Because now you can hear the roar of its engine, and, let me tell you, it sounds good. Outfitted with the same 3.7-litre V6, that produces 325hp, as found on the coupe model, this motor (and its quickness in terms of gathering revs) will put a smile on anyone's face. Running from zero-100km/h in about 5.9 seconds, the G37 can reach a top speed of 250 km/h. Hence, it's fast, and although its setup is rear-wheel, Infiniti's excellent traction and stability control system will keep you out of most troubling situations.

One bit of trouble you can opt out of yourself is by picking the right gearbox. You see, the G37 convertible is available with either their new seven-speed automatic, or the six-speed manual. Whatever you do don't buy the manual version — it is horrid!

The clutch weight doesn't match the weight of the gearbox, and as a result, you will find yourself constantly struggling to get a smooth shift. Plus, the heavy flywheel matched to a soft clutch means jerky getaways from traffic lights. It takes a lot of time to get the best out of this gearbox, and even when you do get it right, it still isn't that much fun. So, stick to the automatic, especially since it's a no-cost option. And, considering that this car is more for cruising than attacking racetracks, the automatic is better suited anyway.

With that said, this car is a good cruiser. Unlike its coupe sibling, the convertible G37 comes with softer springs and dampers making its ride much smoother (if it didn't have run-flat tires, it would coast even better). While it may not match the coupe version in terms of its ability to take on twisty bits of road, I have to say, it still handles quite well, especially for a car that weighs 4,095 lbs.

With an extra 450 plus in weight however, as compared with the G37 coupe, its fuel economy is affected. At best, I averaged 14.3-litres/100km (city and highway driving combined) during my week, which although is not bad, is nothing great either.
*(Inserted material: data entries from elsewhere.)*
DFT results

- clean Si(001)-2×1, with its top layer of Sb, reaction Ga (adatom) + Sb (top layer) → Ga (top layer) + Sb (adatom) (incorporation of an adatom), 2.36 nm² cell: rev-vdW-DF2//r2SCAN+rVV10 (remark: not checked against measurements) incorporation energy (negative if favourable) 0.24 eV
- bare Ru(0001) surface, reaction [C2F3O2]* + Ru(tmm)(CO)3 → [C2F3O2]Ru(tmm)(CO)2* + CO (Ru(tmm)(CO)3 = tricarbonyl(trimethylenemethane)ruthenium) at a full inhibitor layer of CF3COOH (bound by CF3COOH → C2O2F3* + ½ H2; 6.3 per nm²), less one molecule per cell,, simulation cell cross-section 1.57 nm²: r2SCAN+rVV10 (remark: an unconfirmed saddle) Bader charge on the reacting O atom in the transition state -1.19 e, Bader charge on the reacting Ru atom in the transition state 0.92 e, Bader charge on the reacting C atom in the transition state 1.18 e
- amorphous InGaZnO4 of low density (4.75 g/cm³), Zn atom (bonded to 4 O; 3.99 Å from the defect) at an O vacancy (charge +2; the missing O was bonded to 2 In and 1 Ga; nearest metals In at 2.1 Å, In at 2.3 Å, Ga at 2.7 Å, Ga at 3.3 Å and Ga at 3.9 Å): r2SCAN meta-GGA (remark: not checked against measurements; a learned potential made the glass; without the cell's charged background, about 0.2 eV higher per unit of positive charge; with the core hole its sign may differ) Zn 1s binding energy shift without final-state effects, relative to the Zn average in the defect-free film -0.16 eV, Zn 1s binding energy shift in the initial-state approximation, relative to the same atom without the defect -0.05 eV
- the reaction SiIN(C(CH3)(NCH3))(CH3)* → SiN(C(CH3)(NCH3))(CH3)* + I* on Ni-terminated δ-Ni2Si(100) (axes b < a < c): harmonic transition-state theory on rev-vdW-DF2 (remark: this method missed its lab check on barriers; an adsorbate has partly split) log10(k$_{f}$/s⁻¹) at 200 °C 11.6, log10(k$_{f}$/s⁻¹) at 300 °C 11.7, log10(k$_{f}$/s⁻¹) at 400 °C 11.8
- a-In–Ga–Zn–O with cation ratio In:Ga:Zn = 1:3:6, O atom (neighbours Zn at 1.94 Å (which has 4 O), Zn at 1.97 Å (4 O), In at 2.04 Å (4 O); 2.31 Å from the defect) at interstitial H (charge 0; as H on metal; nearest metals Zn at 1.7 Å, In at 2.3 Å, Zn at 2.5 Å, Ga at 2.6 Å and Ga at 3.2 Å): HSE06 on r2SCAN geometries (remark: a learned potential made the glass; the structure isn't a minimum in HSE06; this form is never the stable one in HSE06) s contribution to the local spin moment in the PAW sphere 0.007 electrons, l = 1 projected spin population in the atom's PAW augmentation sphere 0.227 electrons
- a-SiO$_{2}$ terminated by OH at an areal density of 4.1 nm⁻², band of the antisymmetric Si-C stretch of CH3 bonded to Si (mixed with the rock of CH3 bonded to Si; skeletal bend at Si bonded to two C, N and O; one mode per cell) at the reacting site before the step O-H* + O-SiMe2(NMe2)* → (O)2SiMe2* + HNMe2 (earlier: SiMe2(NMe2)2 binds at O-H and loses NMe2 as HNMe2), supercell cross-section 1.5 nm²: rev-vdW-DF2 (remark: one small patch, and a learned potential made the glass) average bond length for the stretching mode 1.863 Å
- adsorbed XeF$_{2}$ on the hydroxylated ($\bar{1}$11) surface of monoclinic ZrO$_{2}$, with 4.5 bridging OH groups per nm², molecular adsorption, coverage 0.75 nm⁻²: RPBE-D3//r2SCAN+rVV10 (remark: not checked against measurements; at best metastable, as a reacted form is lower in r2SCAN+rVV10) ΔE$_{ads}$ (negative means binding) -0.51 eV
- pristine Cu(111), O atom (bonded to S, and to Cu of the surface) of intact adsorbed MeSO3H, at a coverage of 1.14/nm²: RPBE ΔSCF on r2SCAN+rVV10 geometries (remark: not checked against measurements) core-level O 1s binding-energy shift (relative to O bonded to S in gaseous MeSO3H, after adding the adsorbate-free surface's work function) -1.54 eV
- amorphous In-Ga mixed oxide with a molar In-to-Ga ratio of 1:2, In atom (bonded to 5 O; 3.50 Å from the defect) at an O vacancy holding two H (charge +2; as one H on metal and a hydroxyl; the missing O was bonded to 1 In and 2 Ga; nearest metals Ga at 1.8 Å, In at 2.1 Å, Ga at 2.2 Å, In at 3.3 Å and Ga at 3.6 Å): r2SCAN meta-GGA (remark: not checked against measurements; a learned potential made the glass; the structure isn't a minimum in HSE06; without the cell's charged background, about 0.2 eV higher per unit of positive charge; with the core hole its sign may differ) In 1s binding energy shift without final-state effects, relative to the In average in the defect-free film -0.03 eV, In 1s binding energy shift in the initial-state approximation, relative to the same atom without the defect -0.08 eV
- gas-phase reaction ZrCl3(OPh) → ZrCl3 + OPh: CCSD(T)//PBE0-D3(BJ) (remark: not checked against measurements) bond dissociation enthalpy at 298 K 414.9 kJ/mol
- Al$_{3}$Ni (space group Pnma), nickel interstitial (Ni$_{\mathrm{i}}$): r2SCAN + defect scattering theory (remark: not checked against measurements) isotropic average of the dilute-limit defect resistivity per at.% 11.0 μΩ cm per at.%, a-axis residual resistivity per atomic percent in the dilute limit 12.2 μΩ cm per at.%, dilute-limit defect resistivity per at.% for current along b 9.63 μΩ cm per at.%, Δρ$_{0}$,c per at.% in the dilute limit 11.0 μΩ cm per at.%
- gas-phase dissociation WMe3⁺ → WMe2 + CH3⁺: ωB97M-V//ωB97X-D3(BJ) (remark: not checked against measurements; a ground state's spin is unsure) reaction energy for dissociation at 0 K 5.84 eV
- acid dissociation [Ni(H$_{2}$O)$_{6}$]²⁺ ⇌ [Ni(OH)(H$_{2}$O)$_{5}$]⁺ + H⁺ in water: r2SCAN-D4/SMD//B3LYP-D4 with 12 explicit outer waters (remark: the same calculation in ωB97M-V/SMD missed its lab check; the method's mean absolute error on like measurements is 2.6 log units) acidity constant pK_a at 25 °C 4.5
- Σ41 (443)[1-10] symmetric tilt grain boundary in CsCl-type NiAl: PBEsol + Landauer transport (remark: the same calculation in r2SCAN missed its lab check on pure metals' clean boundaries) areal resistance 0.735 fΩ m², mean electron reflectance 44.2 %, Landauer conductance divided by cross-sectional area 0.6008 ×10¹⁵ S/m²
- Si(100)(2×1)-H, one H atop each dimer atom, etch step (*Si)2(*SiH)SiH + H2(g) → (*Si)(*SiH)SiH2 + *SiH (H2 breaking the Si-Si back bond), 1.18 nm^2 surface supercell: transition-state theory on HSE06-D3(BJ)//r2SCAN+rVV10 (remark: r2SCAN+rVV10 missed its lab check on barriers) log10 of the rate in s⁻¹ at which a free site reacts over the barrier with the gas at 1 Torr, 25 °C -38.8, log10 of the rate in s⁻¹ at which a free site reacts over the barrier with the gas at 1 Torr, 250 °C -20.4, log10 of the rate in s⁻¹ at which a free site reacts over the barrier with the gas at 1 Torr, 600 °C -10.6
- cobalt monosilicide (CoSi) (space group P2$_{1}$3), chlorine-on-silicon substitution (Cl$_{\mathrm{Si}}$): LAK + defect scattering theory (remark: not checked against measurements; only the initial slope, as a whole at.% may add far less; may not be converged with the cell's size) residual resistivity increase per at.% of defects, dilute limit 833 μΩ cm per at.%
- gaseous VCl, name: vanadium monochloride: ωB97M-V//ωB97X-D3(BJ) V 4s component of the MO hosting the attached electron after geometry relaxation of the anion 79 %, excess-electron MO fraction outside the free atoms' occupied AO shells (optimized anion) 14 %, r.m.s. radius of the attached electron's orbital in the geometry-optimised anion 2.5 Å
- reaction Mo(acac)3* + O* → Mo(acac)2* + CH3C(O)2CHC(CH3)O* on Mo(110), acac: acetylacetonate: optB88-vdW//rev-vdW-DF2 (remark: this method puts whole depositions too far uphill) ΔE$_{r}$ (each adsorbed species calculated separately) 0.42 eV
- the gas-phase abstraction HfCl4 + SiH3 → HfCl3 + SiH3Cl: CCSD(T)//ωB97X-D3(BJ) (remark: the same calculation in ωB97M-V missed its lab check on activation energies; the saddle lies below the separated products; strong spin-orbit coupling is left out; its basis overbinds saddles with such heavy atoms, so the barrier is probably too low) activation enthalpy at 298 K relative to the separated reactants on the doublet surface 35.7 kJ/mol
- rutile tin dioxide (space group P4$_{2}$/mnm), magnesium-on-tin substitution (Mg$_{\mathrm{Sn}}$), charge +1, spin 3/2, about Cs symmetry, nucleus: Sn with 6 O at 2.02 to 2.08 Å, 4.26 Å from the atom with the most spin, mean of 2 alike: HSE06 hybrid DFT (remark: a lower, rearranged state exists; the ground state is unsure; the isotropic part lacks core polarization) ¹¹⁹Sn isotropic hyperfine parameter 7.58 MHz, ¹¹⁹Sn dipolar hyperfine coupling T (A∥ = a$_{iso}$ + 2T) -0.16 MHz
- adsorbed Ru cluster of size n = 2 on W(110), most stable structure located, not reacted with the substrate: RPBE (remark: the same calculation in r2SCAN+rVV10 missed its lab check) energy per atom to break the cluster up completely into isolated adatoms on the surface -0.08 eV, reaction energy for cluster(N) → cluster(N−1) + isolated adatom, all adsorbed -0.16 eV, formation energy per metal atom (reference: bulk metal) -0.07 eV, mean adsorption energy per atom relative to free atoms (positive = exothermic) 6.05 eV
- amorphous In-Zn mixed oxide with a molar In-to-Zn ratio of 1:1, O atom (bonded to 2 In and 2 Zn at 2.02 to 2.20 Å) (the lower in coupling of 2 such), defect-free, melt-quenched sample 1: LAK on r2SCAN geometries (remark: such values missed their lab check; a learned potential made the glass) ¹⁷O quadrupole coupling constant (C_Q) -3.03 MHz
- glassy Ga$_{2}$O$_{3}$, one H2O molecule: transition-state theory on r2SCAN+rVV10 (remark: not checked against measurements; a learned potential made the glass; for the intact gas, which may also react with the glass; may be too low, as a cell with no path isn't counted; uncertain by an order of magnitude or more; a real film may be far more permeable; in some cells the gas reacts beyond the saddle, or one of the path's saddles is unconfirmed, so the barrier may be too low) log10 of the permeability in mol/(m s Pa) (dilute gas, 25 °C, median from one cell) -53.4, log10 of the permeability in mol/(m s Pa) (dilute gas, 200 °C, median from one cell) -39.8, log10 of the permeability in mol/(m s Pa) (dilute gas, 400 °C, median from one cell) -32.9
- [Ga(C$_{2}$HO$_{4}$)(H$_{2}$O)$_{5}$]²⁺ = [Ga(C$_{2}$O$_{4}$)(H$_{2}$O)$_{4}$]⁺ + H$_{2}$O + H⁺ (aqueous), ligand, in any protonation state: oxalate: LC-ωPBE-D3(BJ)/SMD//B3LYP-D4 with no outer waters and a literature proton hydration energy (remark: the same calculation in ωB97M-V/SMD missed its lab check; the method's mean absolute error on like measurements is 4.1 log units) acidity constant pK_a at 25 °C -7.5
- SiH$_{2}$(NH$_{2}$)(NHSiH$_{3}$) + H$_{2}$O → SiH$_{2}$(OH)(NH$_{2}$) + SiH$_{3}$(NH$_{2}$) (in water), 1 molar in pure water, molecules treated as undissociated, explicit solvent omitted: LC-ωPBE-D3(BJ)/SMD//B3LYP-D4 (remark: checked against only a few measurements) Gibbs free energy of reaction at 25 °C -36.1 kJ/mol
- Si3N4, recoiling Si atom, β-Si3N4 structure, bonded to 4 N, 182-atom cell at 0 K, kicked about 3° off [11-20], 25° from pointing at a bonded neighbour, on a line that passes 0.7 Å from the N atom 1.6 Å ahead, one trajectory after a recoil of 39.1 eV: HSE06 on r2SCAN geometries (remark: not checked against measurements) stored energy of the relaxed damage 10.04 eV
- aluminum nitride (AlN) (space group P6$_{3}$mc), Cd substituting for Al at an IDB*-type inversion domain boundary on (10$\bar{1}$0), defect charge of -1: HSE06 on r2SCAN geometries (remark: not checked against measurements) segregation energy at the site closest to the fault plane (negative = bound) -0.010 eV, minimum segregation energy among sites near the fault, negative if attractive -0.044 eV
- α-AlF3(01-12) with one added AlF3 unit, reaction Al* + 3 F* + 3 Hhfac(g) → Al(hfac)3(g) + 3 HF(g) at the added Al atom (originally bonded to 5 F), 1.92 nm² cell: rev-vdW-DF2//r2SCAN+rVV10 (remark: r2SCAN+rVV10 missed its lab check on which materials etch) overall ΔE per removed atom 1.63 eV
- hafnium oxide (HfO$_{2}$) (space group Pca2$_{1}$), iridium-on-hafnium substitution (Ir$_{\mathrm{Hf}}$): HSE06 hybrid DFT (remark: spin-orbit coupling matters here, and is left out; less sure for a partly filled d or f shell; the host's gap may be too narrow) (-3/-1) CTL above the VBM 4.17 eV, (-3/-1) CTL below the CBM 1.90 eV
- dissociative electron ionisation of an isolated GaOCl molecule into GaO⁺, atomic chlorine and 2 outgoing electrons: PBE0-D3(BJ)//ωB97X-D3(BJ) (remark: not checked against measurements) reaction threshold energy from thermochemistry at 0 K 13.41 eV
- amorphous In-Zn oxide (In:Zn = 1:3), O atom (bonded to 1 In and 3 Zn; 3.10 Å from the defect) at an O vacancy (charge +2; the missing O was bonded to 2 In and 2 Zn; nearest metals Zn at 1.8 Å, Zn at 2.4 Å, In at 2.6 Å, Zn at 2.6 Å and In at 2.7 Å): r2SCAN meta-GGA (remark: not checked against measurements; a learned potential made the glass; without the cell's charged background, about 0.2 eV higher per unit of positive charge; with the core hole its sign may differ) O 1s binding energy shift without final-state effects, relative to the O average in the defect-free film 0.68 eV, O 1s binding energy shift in the initial-state approximation, relative to the same atom without the defect 0.09 eV
- the second intermediate in the aqueous cleavage of the Si-N bond of Si(NH2)-NH at a corner of the cage Si4(NH)6, whose other corners bear H (a cluster model of silicon nitride) by HF2⁻, 3 further explicit waters, etchant at 1 mol/L, associative path; at this point: adduct: ωB97M-V/SMD//B3LYP-D4 Si-N WBO (bond to leaving group) 0.35, q$_{IAO}$(central Si) 1.76 e, charge of the departing N atom in the intrinsic atomic orbital basis -0.96 e, WBI of the newly formed Si–F bond 0.49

On top of that, this car doesn't come cheap. With a base price of $57,400, you can expect to add another $3,300 to that price tag, if your interest lies in Nissan's premium package. But, if you look at its competitors, the Infiniti G37 convertible is more affordable, than say a similarly “spec'd” BMW 335i.

While, I don't think this new convertible model is going to recreate the buzz of the original G35 coupe, it is good enough to tempt current Infiniti owners back into the showroom, and in that process, might just win over some new customers too.